PETALING JAYA (April 21): A growing supply of affordable housing – variously defined as priced below RM500,000 to below RM200,000 by different authorities and consultancies – by public and private entities threatens to keep overhang units undigested, reported The Edge weekly.
Earlier this week, the Valuation and Property Services Department (JPPH) reported in its “Malaysia Property Market Report 2017” that overhang residential units – defined as homes (excluding serviced apartments, small offices/home offices and similar properties) that are unsold nine months after completion – have jumped by 67.2% to 24,738 units, with values of the units ballooning by 82.8% to RM15.64 billion.

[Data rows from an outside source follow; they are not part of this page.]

Computed values

At the HSE06 level, a substitutional silver impurity at the gold site in Sr2AuGa4Ge3 (P-4m2) (1 in 4) shows a DOS within ~0.4 eV of EF of 0.274 states/eV per atom. According to r2SCAN, Ca2Sc2AlSe6 (C2/m) has a mass per unit volume of 4.194 g cm⁻³, a mean NN distance of 2.692 Å, a cell parameter a of 6.803 Å, a lattice parameter b of 11.74 Å, a c-axis lattice parameter of 7.037 Å and a lattice angle β of the conventional cell of 109.1 degrees. At the PBEsol level, a substitutional sulfur impurity at the oxygen site (site 4 of 5) in ScAlTiO5 (Cmc2_1) (1 in 30) shows a substitutional energy of 3.79 eV. According to PBEsol, Ti4Co2Al5 (P2/m) has an average volume per atom of 15.0 A^3/atom. According to PBEsol, a substitutional phosphorus impurity at the arsenic site in EuAuAs (P6_3/mmc) (1 in 8) has a cell parameter a of 4.395 Å, a c-axis lattice parameter of 8.018 Å, an average bond length at the dopant site (3 nearest neighbors) of 2.446 Å and a relative change in volume per atom of -0.730 %. At the r2SCAN level, neutral interstitial fluorine in Rb2NaRuF6 (Fm-3m) (30-atom cell) shows a DOS within ~0.4 eV of EF of 0.154 states/eV per atom, a spin polarization ratio near the Fermi energy of -54.17 %, a total magnetic moment per cell of 2 μB and a largest on-site spin moment of 0.711 μB. At the PBEsol level, the (100) surface of Cd3Hg2SeTe4 (Imm2) (4.6 Å film) shows a theoretical band gap of 1.47 eV. According to TM, Te substituting for Bi in RbMgBi (P4/nmm) (1 in 8) has a substitutional energy of -0.37 eV. According to r2SCAN, an InGa2Sn(1 0 0) slab (P4/nmm) (4.9 Å film) has a theoretical band gap of 0.00 eV. At the PBEsol level, Fe4Co2SnSi (P-4m2) shows a DOS within ~0.4 eV of EF of 0.736 states/eV per atom and a largest on-site spin moment of 2.764 μB. At the HSE06 level, a substitutional phosphorus impurity at the germanium site (next to 4 Pt) in Ti4Pt3NiGe4 (Amm2) (1 in 8) shows a theoretical widest band gap in the vicinity of the Fermi level of 0.950 eV and a theoretical energy gap between occupied and unoccupied states of 0.000 eV. According to r2SCAN, Al substituting for Si (6-fold site) in Yb3Cu4Si4 (C2/m) (1 in 12) (remark: doubtful: two programs disagree under PBEsol) has a DOS within ~0.4 eV of EF of 3.288 states/eV per atom.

DFT results

CaZrO3 (calcium zirconate) (No. 38) by SevenNet-l3i5 (machine-learned potential) => lowest Γ-point phonon frequency excluding acoustic modes (imaginary reported as negative) -92.49 1/cm
Fe2RuMn3Ni2 (No. 160) by PET-OMat-S (machine-learned potential) => lowest Γ-point phonon frequency excluding acoustic modes (imaginary reported as negative) 49.76 1/cm
AgIn4I5 (No. 166) by PBEsol0 => lowest Γ-point phonon frequency excluding acoustic modes (imaginary reported as negative) 24.22 1/cm
RuNi6Cu5 (No. 71) by SevenNet-l3i5 (machine-learned potential) => lowest Γ-point phonon frequency excluding acoustic modes (imaginary reported as negative) 97.03 1/cm
VCuAl (P4/nmm) by PET-OMAD-S (machine-learned potential) => lowest Γ-point phonon frequency excluding acoustic modes (imaginary reported as negative) 132.5 1/cm
LaY2RhPd2Sn3 (Amm2) by MACE-MPA-0 (machine-learned potential) => lowest Γ-point phonon frequency excluding acoustic modes (imaginary reported as negative) 80.46 1/cm
Ba2Fe2O5 (P4/mmm) by DFT (PBEsol) (remark: not the ground state; doubtful) => lowest Γ-point phonon frequency excluding acoustic modes (imaginary reported as negative) 99.68 1/cm
HfZrCo2Ni2Zn2 (No. 115) by SevenNet-l3i5 (machine-learned potential) => lowest Γ-point phonon frequency excluding acoustic modes (imaginary reported as negative) -47.31 1/cm
C4H3BrN2 (No. 14) by rVV10 => lowest Γ-point phonon frequency excluding acoustic modes (imaginary reported as negative) 24.23 1/cm
CdHgSeTe (No. 25) by r2SCAN meta-GGA => lowest Γ-point phonon frequency excluding acoustic modes (imaginary reported as negative) 19.43 1/cm
Ba2Sr2SiGe (P-4m2) by PET-MAD-S 1.6 (machine-learned potential) => lowest Γ-point phonon frequency excluding acoustic modes (imaginary reported as negative) 35.97 1/cm
LaCu2Ga (No. 194) by SevenNet-0 (machine-learned potential) (remark: doubtful: it relaxed to a cell whose proportions differ from the given one's by over 8%) => lowest Γ-point phonon frequency excluding acoustic modes (imaginary reported as negative) 61.75 1/cm
Sn2ZnSSe2 (Cmc21) by PET-MAD-S 1.6 (machine-learned potential) => lowest Γ-point phonon frequency excluding acoustic modes (imaginary reported as negative) 42.75 1/cm
InAl3N4 (No. 6), +3% biaxial strain in the (001) plane by DFT (PBEsol) => lowest Γ-point phonon frequency excluding acoustic modes (imaginary reported as negative) 138.2 1/cm, average electronic part of the relative permittivity 5.429, static refractive index n(0) averaged over directions 2.330
LaPdSi2 (Cmcm) by HSE06 hybrid DFT => lowest Γ-point phonon frequency excluding acoustic modes (imaginary reported as negative) 85.76 1/cm
Nb2NiAs (No. 11) by HSE06 hybrid DFT => lowest Γ-point phonon frequency excluding acoustic modes (imaginary reported as negative) 101.7 1/cm
CoPtAs (No. 216) by DFT (PBEsol) => lowest Γ-point phonon frequency excluding acoustic modes (imaginary reported as negative) 184.8 1/cm
Y4CoCuPd (No. 10) by DFT (PBEsol) => lowest Γ-point phonon frequency excluding acoustic modes (imaginary reported as negative) 41.26 1/cm
K2H2Te (No. 15) by AM05 => lowest Γ-point phonon frequency excluding acoustic modes (imaginary reported as negative) 39.89 1/cm
W3Mo5 (No. 44) by DFT (PBEsol) => lowest Γ-point phonon frequency excluding acoustic modes (imaginary reported as negative) 101.3 1/cm
Cu5GaAl4 (No. 123) by DFT (PBEsol) => lowest Γ-point phonon frequency excluding acoustic modes (imaginary reported as negative) 76.59 1/cm
Ge7Si5 (No. 6) by GFN1-xTB (tight binding) => lowest Γ-point phonon frequency excluding acoustic modes (imaginary reported as negative) 53.63 1/cm
In3SnBi (No. 11) by DFT (PBEsol) => lowest Γ-point phonon frequency excluding acoustic modes (imaginary reported as negative) 19.73 1/cm
ScInS2 (No. 160) by SevenNet-l3i5 (machine-learned potential) => lowest Γ-point phonon frequency excluding acoustic modes (imaginary reported as negative) 22.47 1/cm
Ba4Al (No. 87) by DFT (PBEsol) => lowest Γ-point phonon frequency excluding acoustic modes (imaginary reported as negative) 48.80 1/cm
FeNiAs (P-62m) by SevenNet-0 (machine-learned potential) => lowest Γ-point phonon frequency excluding acoustic modes (imaginary reported as negative) -28.44 1/cm
Cu2Sc2SiGeSe8 (C2) by SevenNet-0+D3(BJ) (machine-learned potential) => lowest Γ-point phonon frequency excluding acoustic modes (imaginary reported as negative) 32.46 1/cm
KNaZnCdSbAs (No. 156) by PET-OMAD-S (machine-learned potential) => lowest Γ-point phonon frequency excluding acoustic modes (imaginary reported as negative) 45.60 1/cm
ScZnBi (I4/mmm) by PET-MAD-S 1.6 (machine-learned potential) => lowest Γ-point phonon frequency excluding acoustic modes (imaginary reported as negative) 65.65 1/cm
Ta2Co2GeSi (No. 26) by MACE-MPA-0 (machine-learned potential) => lowest Γ-point phonon frequency excluding acoustic modes (imaginary reported as negative) 97.57 1/cm
Co5Hg (No. 65) by r2SCAN meta-GGA => lowest Γ-point phonon frequency excluding acoustic modes (imaginary reported as negative) 98.60 1/cm
Mn2In3 (P4/m) by DFT (PBEsol) (remark: not the ground state) => lowest Γ-point phonon frequency excluding acoustic modes (imaginary reported as negative) 76.26 1/cm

Computed values

- half-Heusler LuNiSb, biaxially strained by +2.4% in the (111) plane: DFT-PBE (remark: doubtful: so small a gap may close between the k-points) calculated VBM–CBM gap 0.03 eV
- TiTaO4 (#65): DFT-PBEsol average volume per atom 11.1 Å³/atom
- La2O3 (#164), biaxially strained by -1.2% in the (10-10) plane: PET-MAD-S 1.6 (machine-learned potential) (remark: without LO-TO splitting) highest phonon wavenumber at q = 0 (without LO–TO splitting) 451 cm^-1 [experiment: unstrained La2O3 (P-3m1): highest zone-centre phonon = 408 cm⁻¹ (single crystal, Raman spectroscopy)]
- CoFe (#221): PET-OMat-S (machine-learned potential) bulk modulus 179 GPa [experiment: bulk modulus = 188 GPa (300 K)]
- HfTa3O8 (#12): SevenNet-l3i5 (machine-learned potential) enthalpy of formation -2.77 eV/atom
- BaAg2O2 (#141), cell parameters taken from SrAg2O2: DFT-r2SCAN electron effective mass m* 0.42 m_e
- Mg2Cu (#70), ε_[010] = +2%, uniaxial: DFT-r2SCAN electronic density of states near the Fermi level (within about 0.4 eV) 0.321 states/eV per atom, E_strain 2.056 meV atom⁻¹, tension-positive uniaxial stress 1.971 GPa
- InCu7O4 (#10): DFT-PBE enthalpy of formation -0.39 eV/atom
- Sr2ZrTiO6 (#25), under 2 GPa pressure: DFT-r2SCAN average volume per atom 13.1 Å³/atom
- Cs2AgYCl6 (#225): DFT-PBEsol calculated VBM–CBM gap 3.69 eV
- HfGeSi2O8 (#119): SevenNet-0+D3(BJ) (machine-learned potential) average volume per atom 10.2 Å³/atom
- HoMn6Sn6 (#191): DFT-PBE a-axis length 5.446 Å, unit cell dimension c 8.977 Å [experiment: a = 5.528, c = 9.018 Å]
- rutile SnO2, uniaxially strained by +3% along [001], zero transverse strain: DFT-PBEsol mean nearest-neighbour distance 2.073 Å, min. Sn–1NN distance 2.073 Å, maximum distance from Sn to its first-shell neighbors 2.103 Å
- YSc2In2N5 (#8), biaxially strained by +1% in the (001) plane: SevenNet-0 (machine-learned potential) average volume per atom 12.9 Å³/atom
- Zn2SSe (Cm), -1% biaxial strain in the (100) plane: DFT-r2SCAN electron effective mass m* 0.16 m_e
- TiMoN2 (#156): DFT-PBEsol (remark: doubtful: it includes the strain energy of another functional's geometry) enthalpy of formation -0.93 eV/atom
- Ti5Sn3 (#193), biaxially strained by +2.4% in the (0001) plane: PET-OMat-S (machine-learned potential) E_strain 16.36 meV atom⁻¹, average in-plane stress (σxx + σyy)/2 (tensile > 0) 5.477 GPa
- KCoO2 (#122): DFT-PBE average volume per atom 15.1 Å³/atom [experiment: KCoO2 (P4/nmm): volume = 14.36 Å³/atom (diffraction)]
- WSiO4 (#216): RPBE electronic density of states near the Fermi level (within about 0.2 eV) 0.900 states/eV per atom
- PdPt2Co3O6 (#12): WC (remark: doubtful) electronic density of states near the Fermi level (within about 0.4 eV) 0.286 states/eV per atom
- TiTa2W3 (#10), biaxially strained by -1.2% in the (100) plane: optB88-vdW electronic density of states near the Fermi level (within about 0.2 eV) 0.980 states/eV per atom, E_strain 4.582 meV atom⁻¹, average in-plane stress (σxx + σyy)/2 (tensile > 0) -3.744 GPa
- WC-type NbN (P-6m2), at 12 GPa: AM05 average volume per atom 10.4 Å³/atom [experiment: NbN (P-6m2) at ambient pressure: volume = 10.44 Å³/atom (diffraction)]
- YTaO4 (#31): DFT-PBEsol (remark: doubtful) average volume per atom 21.7 Å³/atom [experiment: YTaO4 (P2/c): volume = 12.25 Å³/atom (diffraction)]
- CaF2-type NiSi2: DFT-PBEsol electronic density of states near the Fermi level (within about 0.2 eV) 0.298 states/eV per atom, ⟨vF⟩ 6.640 10⁵ m/s, G_VRH 54.67 GPa, Young's modulus E in the Hill approximation 146.9 GPa, second-order elastic constant C11 202.6 GPa, second-order elastic constant C12 134.3 GPa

“You’ve got an increasing overhang and a growing number of launches, but demand is relatively flat, and now the market is being flooded with affordable housing products. So, what will happen to the unsold inventories?” asked an unnamed analyst.
To illustrate, in Kuala Lumpur, 22,112 units of new homes were launched last year, all of them high-rise homes and mostly from the 1Malaysia Civil Servant Housing Scheme (PPA1M) and the Federal Territories Affordable Home Programme (Rumawip), according to JPPH in its above-mentioned report.
About 26% of the new launches were priced between RM400,000 and RM500,000, while a further 25.9% were priced between RM250,000 and RM300,000.
However, take-ups stood at a mere 19.5%, said the report.
“So, a potential question down the road is whether there is a need to regulate affordable housing supply. Right now, there is no control on supply,” said the analyst.